I'd say I definitely know how life works in many aspects, but I live well into the future, I will be much smarter then compared to now.
I also for YEARS have had the tendency to be post-modern in my thinking and be unnecessarily cold and salty with my thoughts.
I know that nobody actually "earns" anything, it's all circumstance and luck. The good things I have felt, every single one of them have been based on the suffering of other people or animals I can or cannot see. This goes for all human beings. We do not live in a success vacuum.

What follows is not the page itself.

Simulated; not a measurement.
{"formula": "Mg3Ni9GeC2", "space_group": "P-3m1", "property": "electric field gradients and quadrupole couplings", "method": {"name": "r²SCAN", "program": "our DFT code", "known_error": "In our tests on 74 crystals, 83 quadrupole couplings of various elements lay typically 10% from the measured ones, and within 25% four times in five, though small ones can be far off."}, "notes": ["The gradients are for atoms at rest. Vzz is the tensor's principal value of largest size. A coupling is the size of eQVzz/h, for the isotope's tabulated quadrupole moment Q (Stone, IAEA, INDC(NDS)-0833, 2021). A site's number counts its element's sites in the structure's order."], "caution": "Some of these results are doubtful; see the notes after them.", "values": {"sites": {"Mg1": {"Vzz_1e21_V_per_m2": -0.16, "asymmetry": 0.0, "Vzz_axis": "along c", "isotope": "25Mg", "quadrupole_coupling_size_MHz": 0.747, "highest_NQR_line_MHz": 0.224}, "Mg2": {"Vzz_1e21_V_per_m2": 0.66, "asymmetry": 0.0, "Vzz_axis": "along c", "isotope": "25Mg", "quadrupole_coupling_size_MHz": 3.19, "highest_NQR_line_MHz": 0.956}, "Ni1": {"Vzz_1e21_V_per_m2": -2.11, "asymmetry": 0.31, "isotope": "61Ni", "quadrupole_coupling_size_MHz": 8.25, "highest_NQR_line_MHz": 4.19}, "Ni2": {"Vzz_1e21_V_per_m2": 2.27, "asymmetry": 0.48, "isotope": "61Ni", "quadrupole_coupling_size_MHz": 8.88, "highest_NQR_line_MHz": 4.6}, "Ge": {"Vzz_1e21_V_per_m2": -16.3, "asymmetry": 0.0, "isotope": "73Ge", "quadrupole_coupling_size_MHz": 77.3, "highest_NQR_line_MHz": 12.9}, "C": {"Vzz_1e21_V_per_m2": -0.27, "asymmetry": 0.0}}}, "structure": {"cell": {"a": 5.133, "c": 8.017}, "sites": [["Mg", "1a", 0, 0, 0], ["Mg", "2d", "1/3", "2/3", 0.3982], ["Ni", "3e", 0.5, 0, 0], ["Ni", "6i", 0.1633, 0.8367, 0.7275], ["Ge", "1b", 0, 0, 0.5], ["C", "2d", "1/3", "2/3", 0.8556]], "relaxed_in": "r²SCAN", "starting_structure": "a calculated one from the Alexandria database"}, "ground_state": {"method": "r²SCAN", "program": "our DFT code", "energy_above_hull_meV_per_atom": 81, "magnetic_order": "none"}, "notes_on_the_results": {"notes": ["The gradient at Ni1 and Ni2 is less sure than the known error says. In our repeats of gradients over 0.3 × 10²¹ V/m² that passed our other checks, our DFT code's and VASP's sizes differed by over a quarter at 17 of 48 sites of Ni and 12 of 44 of Ir, against 4% of all others.", "At Ni1, Ni2, Ge and C, a coarser mesh of k-points may change the gradient by up to a quarter, or by 0.04 × 10²¹ V/m² where it is small."]}, "run_times": {"this_property": ["Our DFT code, r²SCAN single point with electric field gradients, 2 runs (15 atoms): 17 s (600 k-points) and 22 s (1,176 k-points) on 16 vCPUs (Intel Xeon)."]}}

The only reason I can work out and be healthy/fit is because I come from a decently well off family that can afford to feed me. The only reason I'm not dead is because the health care in my country saved me as a baby. Normalfags don't seem to realise they only exist because of pure luck and by nearly no effort of their own. They have deluded themselves into thinking they are "worthy" or "deserve" things. Sadly, a lot of robots are the same, and don't realise nobody deserves anything. They simply have, or do not have.
>>36038613
but if I live well into the future* I meant
When I was younger, I thirsted for access to the hidden fountain of knowledge and secrets. But now I know I cannot get that, and so I must deal with that.
Who knows, but I know for sure I've given death way more consideration than the average normie, that sort of instills a strong ability for self-reflection.
Talked with a buddy of mine, he was depressed for like 9 or 15 months and got out of it this december. He said he has trouble imagining ever having had it now.
I told him I have maybe 15 years of depression under my belt, and that I have absolutely no trouble imagining I ever had it.